══ Excerpt to read ══

From: Daniel Farina <daniel(at)heroku(dot)com>
To: Magnus Hagander <magnus(at)hagander(dot)net>
Cc: PostgreSQL-development <pgsql-hackers(at)postgresql(dot)org>
Subject: Re: Hash id in pg_stat_statements
Date: 2012-10-03 05:02:58
Message-ID: CAAZKuFYMos+X6+D0TCjBRyRFyZ6ECJTkxTWiPWgMdndvkZ9a+g@mail.gmail.com (view raw or flat)
Thread:
Lists: pgsql-hackers
On Mon, Oct 1, 2012 at 12:57 AM, Magnus Hagander <magnus(at)hagander(dot)net> wrote:
> Can we please expose the internal hash id of the statements in
> pg_stat_statements?
>
> I know there was discussions about it earlier, and it wasn't done with
> an argument of it not being stable between releases (IIRC). I think we
> can live with that drawback, assuming of course that we document this
> properly.

═══

Use the email about the hash id in pg_stat_statements to answer these:
1. Which mailing list is named on the "Lists:" line?
2. What does the quoted message ask to have exposed?
3. According to the quoted message, what should be done properly if the drawback is accepted?

══ Raw data ══

First-principles data

Crystal & Symmetry & System & Functional & Remark & Result \\
\hline
WCo2Pt & I-4m2, #119 & (100) surface plane, film thickness 3.7 Å & PBEsol+SOC & doubtful: the result may owe much to the strain of another method's geometry & total magnetic moment per atom 0.8 μ_B/atom \\
CaNi2P4 & Fddd, #70 & (100) surface plane, film thickness 3.8 Å & r2SCAN+rVV10 & - & WF 4.5 eV \\
Ba2CrO3F & P4/nmm, #129 & (100) surface plane, film thickness 9.8 Å & DFT-r2SCAN & - & E_vac − E_VBM 2.2 eV \\
CaMgIn & Pnma, #62 & neutral V_Mg, supercell size: 24 atoms & DFT-r2SCAN & - & average outward displacement of the defect's nearest neighbors -0.042 Å; largest host-atom relaxation distance 0.206 Å \\
CsHgBiF6 & P312, #149 & (11-20) surface plane, film thickness 6.2 Å & HSE12+SOC & - & calculated VBM–CBM gap 6.1 eV \\
HfNb2P & Cmcm, #63 & (010) surface plane, film thickness 4.9 Å & TM & - & WF 3.8 eV \\
Hf3Ru2Ni & P4/mmm, #123 & (110) surface plane, film thickness 6.8 Å & DFT-HSE06 & - & density of states N(E) averaged over approximately E_F ± 0.2 eV 0.486 states/eV per atom \\
Sr2IrPt3Ge4 & C222, #21 & - & DFT-r2SCAN & - & density of states N(E) averaged over approximately E_F ± 0.4 eV 0.425 states/eV per atom \\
Computed values

Calculations on TlGd4Al3Ta2O16 [Cc] with r²SCAN+rVV10 (remark: the magnetic order is undecided) yield a largest atomic moment of 6.86 μB, a magnetisation of 0.00 T and a lead of parallel spins over the best other order of -2 meV per magnetic atom. Calculations on Zr$_{3}$Ni$_{6}$Si$_{2}$ [No. 229] with r2SCAN (remark: the magnetic order is undecided) yield a largest atomic moment of 0.15 μB, a magnetisation of 0.07 T, a size of the spin polarisation at Fermi level of 35 % and a lead of parallel spins over the best other order of 3 meV per magnetic atom. With r2SCAN, we obtain for BaMn4FeGeP2 [P4/mmm] (remark: the magnetic order is undecided) a largest atomic moment of 3.44 μB, a magnetisation of 0.00 T, a size of the spin polarisation at Fermi level of 0.00 % and a lead of parallel spins over the best other order of -56 meV per magnetic atom. With r2SCAN, we obtain for Co$_{3}$Ge [No. 194] (remark: the magnetic order is undecided) a largest atomic moment of 1.56 μB, a magnetisation of 1.13 T, a size of the spin polarisation at Fermi level of 52 % and a lead of parallel spins over the best other order of 1.4 meV per magnetic atom. With r2SCAN, we obtain for VW$_{4}$O$_{12}$ [No. 71] a largest atomic moment of 2.22 μB, a magnetisation of 0.00 T, a size of the spin polarisation at Fermi level of 0.00 % and a lead of parallel spins over the best other order of -4 meV per magnetic atom. Calculations on GdSn2TaV8O28 [P-1] with r2SCAN (remark: the magnetic order is undecided) yield a largest atomic moment of 6.85 μB, a magnetisation of 0.12 T and a lead of parallel spins over the best other order of 0.0 meV per magnetic atom. Calculations on LaEuN$_{3}$ [No. 63] with r2SCAN yield a largest atomic moment of 6.29 μB, a magnetisation of 0.84 T, a size of the spin polarisation at Fermi level of 45 % and a lead of parallel spins over the best other order of 7.6 meV per magnetic atom. With r²SCAN+rVV10, we obtain for CsLa$_{3}$Eu$_{2}$ [No. 164] a largest atomic moment of 7.40 μB, a magnetisation of 0.00 T, a size of the spin polarisation at Fermi level of 0.00 % and a lead of parallel spins over the best other order of -88.3 meV per magnetic atom. With r²SCAN+U, we obtain for CsKMnAs$_{2}$O$_{6}$ [No. 4] a largest atomic moment of 4.08 μB, a magnetisation of 0.00 T and a lead of parallel spins over the best other order of -2.9 meV per magnetic atom. Calculations on Ag7 F48 In1 Mn7 Sm1 [P1] with r²SCAN+U (remark: 4f moments left out) yield a largest atomic moment of 2.47 μB, a magnetisation of 0.19 T and a lead of parallel spins over the best other order of -12 meV per magnetic atom. Calculations on Cs$_{2}$Rh$_{3}$Se$_{4}$ [No. 69] with r2SCAN (remark: the magnetic order is undecided) yield a largest atomic moment of 0.74 μB, a magnetisation of 0.00 T and a lead of parallel spins over the best other order of 0.0 meV per magnetic atom. With r2SCAN, we obtain for Gd$_{3}$CuO$_{6}$ [No. 2] a largest atomic moment of 6.85 μB, a magnetisation of 0.00 T and a lead of parallel spins over the best other order of -4 meV per magnetic atom. Calculations on GdY$_{17}$Ga$_{6}$O$_{36}$ [No. 8] with r2SCAN (remark: the magnetic order is undecided) yield a largest atomic moment of 6.85 μB, a magnetisation of 0.10 T and a lead of parallel spins over the best other order of 0.0 meV per magnetic atom. Calculations on Ag$_{6}$BiO$_{8}$(CO$_{3}$) [No. 44] with r²SCAN+rVV10 yield a largest atomic moment of 0.08 μB, a magnetisation of 0.02 T, a size of the spin polarisation at Fermi level of 12 % and a lead of parallel spins over the best other order of 6 meV per magnetic atom. Calculations on TlMnF$_{3}$ [No. 221] with r²SCAN+U yield a largest atomic moment of 4.26 μB, a magnetisation of 0.00 T and a lead of parallel spins over the best other order of -26 meV per magnetic atom. Experimentally, it has an ordered moment of 4.9 μB (for Mn, neutron powder diffraction). Calculations on Mn$_{11}$IrSe$_{12}$ [No. 12] with r²SCANh yield a largest atomic moment of 4.43 μB and a magnetisation of 0.10 T. Calculations on Fe$_{10}$Pt$_{17}$Al$_{3}$ [No. 10] with r2SCAN yield a largest atomic moment of 3.32 μB, a magnetisation of 0.99 T, a size of the spin polarisation at Fermi level of 34 % and a lead of parallel spins over the best other order of 38.7 meV per magnetic atom. Calculations on TaSe$_{2}$ [No. 40] with r²SCAN+rVV10 yield a largest atomic moment of 0.42 μB, a magnetisation of 0.00 T, a size of the spin polarisation at Fermi level of 0.00 % and a lead of parallel spins over the best other order of -10 meV per magnetic atom. With r2SCAN, we obtain for Gd$_{12}$CuIn$_{3}$O$_{24}$ [No. 148] (remark: the magnetic order is undecided) a largest atomic moment of 6.85 μB, a magnetisation of 0.04 T and a lead of parallel spins over the best other order of -6 meV per magnetic atom. Calculations on Cr$_{8}$AlGe$_{2}$C$_{4}$ [No. 187] with r2SCAN yield a largest atomic moment of 2.12 μB, a magnetisation of 0.15 T and a size of the spin polarisation at Fermi level of 25 %. With r2SCAN, we obtain for FeCo$_{3}$Ga$_{4}$ [No. 123] a largest atomic moment of 2.36 μB, a magnetisation of 0.00 T, a size of the spin polarisation at Fermi level of 0.00 % and a lead of parallel spins over the best other order of -14 meV per magnetic atom. Calculations on MnCo$_{10}$Al$_{9}$ [No. 11] with r2SCAN (remark: the magnetic order is undecided) yield a largest atomic moment of 3.24 μB, a magnetisation of 0.00 T, a size of the spin polarisation at Fermi level of 0.00 % and a lead of parallel spins over the best other order of -2 meV per magnetic atom. Calculations on CuP$_{2}$O$_{6}$ [No. 15] with r²SCAN+U+rVV10 (remark: the magnetic order is undecided) yield a largest atomic moment of 0.79 μB, a magnetisation of 0.00 T and a lead of parallel spins over the best other order of -3 meV per magnetic atom. Calculations on BaLaZr$_{3}$Os$_{2}$SnS [No. 129] with r2SCAN (remark: the magnetic order is undecided) yield a largest atomic moment of 0.49 μB, a magnetisation of 0.05 T, a size of the spin polarisation at Fermi level of 7 % and a lead of parallel spins over the best other order of 0.0 meV per magnetic atom. With r2SCAN, we obtain for MgMnIrSn [F-43m] a largest atomic moment of 3.91 μB, a magnetisation of 0.71 T, a size of the spin polarisation at Fermi level of 96 % and a lead of parallel spins over the best other order of 37.8 meV per magnetic atom. Calculations on RbRu$_{2}$O$_{6}$ [No. 162] with r2SCAN (remark: the magnetic order is undecided) yield a largest atomic moment of 0.98 μB, a magnetisation of 0.00 T and a size of the spin polarisation at Fermi level of 0.00 %. Calculations on Zr$_{5}$Ni$_{2}$Sb [No. 140] with r2SCAN yield a largest atomic moment of 0.47 μB, a magnetisation of 0.00 T, a size of the spin polarisation at Fermi level of 0.00 % and a lead of parallel spins over the best other order of -6 meV per magnetic atom. Calculations on Li$_{3}$GdNb$_{20}$O$_{32}$ [No. 1] with r2SCAN (remark: the magnetic order is undecided) yield a largest atomic moment of 6.83 μB, a magnetisation of 0.14 T and a lead of parallel spins over the best other order of -13 meV per magnetic atom. With HSE06, we obtain for V$_{5}$O$_{6}$ [No. 15] a largest atomic moment of 2.08 μB, a magnetisation of 0.00 T and a lead of parallel spins over the best other order of -207 meV per magnetic atom. With r2SCAN, we obtain for KBaTi$_{4}$Si$_{8}$O$_{24}$ [No. 12] (remark: the magnetic order is undecided) a largest atomic moment of 0.49 μB, a magnetisation of 0.08 T, a size of the spin polarisation at Fermi level of 100 % and a lead of parallel spins over the best other order of 0.0 meV per magnetic atom. With r2SCAN, we obtain for K$_{4}$Co$_{2}$W$_{2}$N$_{7}$ [No. 2] a largest atomic moment of 2.37 μB, a magnetisation of 0.04 T and a lead of parallel spins over the best other order of -50 meV per magnetic atom. With r2SCAN, we obtain for MnFe$_{2}$B$_{3}$ [No. 63] a largest atomic moment of 2.23 μB, a magnetisation of 1.47 T, a size of the spin polarisation at Fermi level of 28 % and a lead of parallel spins over the best other order of 20 meV per magnetic atom.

═══

**Solved problem**
1. pgsql-hackers
2. The internal hash id of the statements in pg_stat_statements.
3. It should be documented.